Dongles are annoying and probably the lest effective, especially for laptops. For the Mac laptop, just replace the wireless card with a working one. Depending on the Mac model, this could be very simple (do it yourself) or worth a trip to the store. But the results will be better and more convenient than any dongle.

Also, consider boosting the OTHER END of the equation. Where is your wireless access point? Where do its antennas point? Can you add bigger antennas? Can you add a second access point in a more "dead" part of your home?
posted by rokusan at 11:50 AM on November 19, 2008

Response by poster: Thanks, these answers are very helpful!

Just to clarify, I don't really have a problem with signal weakness around the home, the functioning card works just fine picking up signals in an apartment or cafe. I would just like to try to pick up signals from as far away as possible, ex: people in my neighborhood who have offered to share a connection, etc. What kind of range are we talking about with these options?
posted by dahliachewswell at 12:00 PM on November 19, 2008

Wifi range in a urban settings is very, very poor. A couple hundred feet at best. Less if you have to go through walls or if there is lots of interference. The directional antenna I linked to may help you, but you need to point it directly at the wifi source. It sounds like youre trying to get on unsecured wifi connections, but your laptop may see the ssid broadcast, but cannot connect. This is typical as connecting properly requires a pretty decent signal to noise ratio.

If this AP is a few blocks down then you wont be able to connect. If its two or three houses down and you have line of sight to the AP (pal puts router in window you can see) and you point the directional hawking at it,then you have a good chance of connecting. No line of sight and far away? Not much can help you.

If youre new to this you can run a program like netstumbler that will help you detect nearby APs. You can walk with your laptop and try to figure out which direction the signal comes from. You may be able to get one one network by moving the laptop to one corner of your home or by pointing the directional hawking out the window.
posted by damn dirty ape at 12:11 PM on November 19, 2008

You can also use a second (or third) wifi access point as a signal booster. You put it in some location that gets the best connection to ANOTHER wifi access point, and use it to two-hop the connection.
posted by rokusan at 12:41 PM on November 19, 2008

I like the Alfa USB Wifi Adapter. It works on Windows, Linux, Mac (OS 10.4 & 10.5). It has an external antenna of the rubber-ducky variety that you can unscrew and use some other antenna if you want. (I've never had the need to try this.) It supposedly has greater output and more sensitivity than the cheaper USB Wifi Adapters. All I know is, when I use this baby, I get much better connections than with the wireless in my (Toshiba) laptop. Like, a two-bar connection becomes a four-bar connection. Like, I can connect to signals my laptop can't even detect. It comes with a USB cable so you can wave it around to find the best signal, then hang the adapter there. (Near a window seems to work best for me.) You can find it online. Just Google Alfa USB Wifi Adapter. (Disclaimer: Although this may sound to some like a paid promo, I'm really just a very satisfied customer.)
posted by exphysicist345 at 4:24 PM on November 19, 2008

Response by poster: maybe people are no longer checking this thread, butttt...

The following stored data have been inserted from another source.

Simulation summary

With rSCAN, we obtain for neutral H at an interstitial site in cubic Li2S (48 atoms/cell) (remark: doubtful) a calculated largest Eg near the Fermi energy of 1.679 eV.

With DFT-r2SCAN, we obtain for Hf2TaMoSi2(100) (Pmn2_1, orthorhombic) (thickness t = 5.3 Å) a γ_surf of 2.87 J/m^2.

With DFT-PBEsol, we obtain for YPd5Sn (P4/mmm, tetragonal) a density of states within about 0.4 eV of the Fermi energy of 0.220 states/eV per atom.

With DFT-HSE06, we obtain for Nb substituting for Ti (site 4 of 4) in Ti8CN4 (P-4m2, tetragonal) (substitution level 1/16) an energy of substitution of 0.65 eV.

With WC, we obtain for ordered Cd0.4Zn0.6S0.6Se0.4(100) (Imm2, orthorhombic) (thickness t = 6.0 Å) an electron affinity of 3.63 eV.

Calculations on V5S4 (I4/m) with DFT-r2SCAN yield a density of states within about 0.4 eV of the Fermi energy of 0.562 states/eV per atom.

With r²SCAN+D4, we obtain for CaMgP(100) (I4/mmm, tetragonal) (thickness t = 4.1 Å) an ionization potential of 3.08 eV.

Calculations on Ni substituting for S in SO3 (P21/c) (1 in 8) with r²SCAN+rVV10 yield a calculated largest Eg near the Fermi energy of 4.001 eV and a calculated gap between the highest occupied and lowest unoccupied levels of 0.896 eV.

Calculations on MgHfSn2 (R-3m, rhombohedral) with MS-PBEl yield a calculated electronic band gap of 0.00 eV.

Calculations on Lu substituting for Ag in chalcopyrite AgInSe2 (I-42d, tetragonal) (substitution level 1/8) with DFT-r2SCAN yield an energy of substitution of -1.27 eV.

Calculations on CuZnGaSe3 (Cm, monoclinic) with DFT-r2SCAN yield a lattice parameter along the a axis of 13.15 Å, a b-axis length of 3.971 Å and a c-axis length of 5.631 Å.

With DFT (LDA), we obtain for Ge substituting for Al (site 1 of 4) in Ga4Al4N7P (Pm) (1 in 8) a calculated gap between the highest occupied and lowest unoccupied levels of 0.000 eV.

With r²SCAN+SOC, we obtain for MgScZr2(110) (P4mm, tetragonal) (thickness t = 6.7 Å) (remark: doubtful: it includes the strain energy of another functional's geometry) a γ_surf of 1.39 J/m^2.

Calculations on Cs2SeS2 (Cmc21) with DFT-HSE06 yield a lattice parameter along the a axis of 7.886 Å, a b-axis length of 11.17 Å and a c-axis length of 8.337 Å.

Calculations on a neutral Li interstitial in RbHg2F5 (Immm) (32-atom cell) with BEEF-vdW yield a calculated largest Eg near the Fermi energy of 1.620 eV and a calculated gap between the highest occupied and lowest unoccupied levels of 0.000 eV.

With MACE-MPA-0 (machine-learned potential), we obtain for SrAgO2 (C2/m, monoclinic) a V/N of 16.1 A^3/atom.

Calculations on Ca2Cu3InGa4 (P-4m2) with vdW-DF2 yield a density of states within about 0.4 eV of the Fermi energy of 0.429 states/eV per atom.

With DFT-r2SCAN, we obtain for SnTe5(100) (P2/m, monoclinic) (thickness t = 16.4 Å) a work function Φ of 5.26 eV.

With DFT-PBEsol, we obtain for WMoCr(11-20) (P3m1, trigonal) (thickness t = 8.6 Å) a work function Φ of 4.84 eV.

Calculations on Ba3Mg2As4(010) (C2/m, monoclinic) (thickness t = 9.1 Å) with DFT-r2SCAN yield an electron affinity of 2.64 eV.

Calculations on ordered Sr0.8Ca0.2Te (I4/mmm, tetragonal) with DFT-HSE06 yield a lattice parameter along the a axis of 4.696 Å, a c-axis length of 33.15 Å, a D_calc of 4.673 g cm⁻³, a nearest-neighbor distance averaged over all atoms of 3.279 Å and a shortest nearest-neighbor distance of 3.227 Å.

Calculations on LaYNiCu(110) (Amm2, orthorhombic) (thickness t = 8.5 Å) with DFT-PBEsol yield a γ_surf of 1.05 J/m^2.

With DFT-r2SCAN, we obtain for La2Zn3Ag5 (C2, monoclinic) a density of states within about 0.4 eV of the Fermi energy of 0.618 states/eV per atom.

With DFT-PBEsol, we obtain for monoclinic wolframite-type CuWO4(001) (P2/c, monoclinic) (thickness t = 10.0 Å) (remark: not the ground state) a magnetic moment of 0.16 μ_B/atom.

has anyone ever tried this/this type of gadget?
posted by dahliachewswell at 1:04 PM on November 20, 2008

Yes, but you have no devices you can plug that into. Laptops dont have external antenna connectors. Typically, these devices are plugged into routers, not into laptops. These are also not portable at all and need a wall mounting.

The hawking I linked to above is a USB device with a mini directional antenna on a pivot stand, this one is just directional antenna.